Jaguars - The Jaguar is the third largest member of the cat family and endangered in most of its range. Here at Cockscomb, the Jaguar is doing quite well and is by no means the only beneficiary of the safety of the preserve.
Please Note: When you visit the Jaguar Preserve, you may like see signs of recent jaguar activity, but it is highly unlikely that an actual Jaguar sighting will occur.
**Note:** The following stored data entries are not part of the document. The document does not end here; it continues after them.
* tetragonal La2SeS2 [P4_2/mnm]: ML-r2SCAN and r2SCAN+rVV10 high-frequency relative permittivity 6.21
* rhombohedral Cd3Tl2O6 [R3]: ML-DFT-r2SCAN electronic contribution to the dielectric constant from r2SCAN 7.29
* orthorhombic Ba3Cu2O5 [P222_1]: ML-DFT-r2SCAN high-frequency relative permittivity 5.52
* orthorhombic BaSrLiAs9 [Pnma]: ML-DFT-HSE06 high-frequency relative permittivity 9.4
* tetragonal NaAg2VSe4 [P4_2/mnm]: ML-DFT-r2SCAN high-frequency relative permittivity 5.78
* orthorhombic Ca7CoPt24O48 [Cmmm]: ML-DFT-HSE06 high-frequency relative permittivity 7.56
* monoclinic barium thiosilicate [P2_1/m]: ML-DFT-HSE06 high-frequency relative permittivity 4.29
* tetragonal BiZn2GaTe4 [I-42m]: ML-DFT-r2SCAN high-frequency relative permittivity 10.7
* orthorhombic copper germanate [Pmma]: ML-PBEsol+U high-frequency relative permittivity 4.05
* monoclinic Ba6Sb2PN [P2_1/c]: ML-DFT-r2SCAN electronic contribution to the dielectric constant from r2SCAN 8.3
* tetragonal Ba2SrTi6O12 [P4bm]: ML-DFT-HSE06 high-frequency relative permittivity 5.60
* Pb2ScNbO6 [Pa-3]: ML-DFT-HSE06 high-frequency relative permittivity 5.73
* orthorhombic VCdInHO5 [Pnma]: ML-DFT-HSE06 high-frequency relative permittivity 4.02
* Ba3AcScS6 [R-3c]: ML-r2SCAN and r2SCAN+rVV10 high-frequency relative permittivity 5.27
* monoclinic KNa4SbO5 [C2/m]: ML-r2SCAN and HSE06 high-frequency relative permittivity 2.75
* monoclinic LuSc3O6 [C2/m]: ML-DFT-r2SCAN electronic contribution to the dielectric constant from r2SCAN 4.22
* triclinic AcAlO3 [P-1]: ML-DFT-r2SCAN high-frequency relative permittivity 3.39
* Y2CoWSe6 [P21/c]: ML-r2SCAN+U and HSE06 high-frequency relative permittivity 11.4
* monoclinic Sc4ZnNi3F28 [C2/m]: ML-DFT-HSE06 high-frequency relative permittivity 2.77
* orthorhombic gadolinium pyrosilicate [Immm]: ML-DFT-HSE06 high-frequency relative permittivity 3.17
* rhombohedral TiCrO3 [R3c]: ML-DFT-HSE06 high-frequency relative permittivity 6.49
* Mg2SiTe2S2 [P21/m]: ML-DFT-HSE06 high-frequency relative permittivity 5.99
* tetragonal Zn2GeTe4 [I-4]: ML-DFT-HSE06 high-frequency relative permittivity 9.4
* rhombohedral As2Te2S [R-3m]: ML-HSE06+D3 high-frequency relative permittivity 27.7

These wonderful animals are masters of stealth and their very existence is based on their seeing, but not being seen.
COCKSCOMB BASIN WILDLIFE SANCTUARY - History
Throughout much of the foothills of the eastern slopes in southern Belize, there is evidence of Mayan habitation since from about 10,000 BCE. Various Mayan sites were discovered in 1931; however, the ruins were not re-sighted again until 1995 with the Dunham surveys. Thus far two other Mayan sites have been documented: (1) Hun' Tul Mo' (meaning one macaw) and (2) Xa'a Yul Ha' (meaning many rivers).
The first modern explorations which lead to recorded features of the Cockscomb Basin were conducted by a British expedition in 1888 and 1889. The expedition began in the river located in South Stann Creek and ended at Victoria Peak (the highest point in Belize).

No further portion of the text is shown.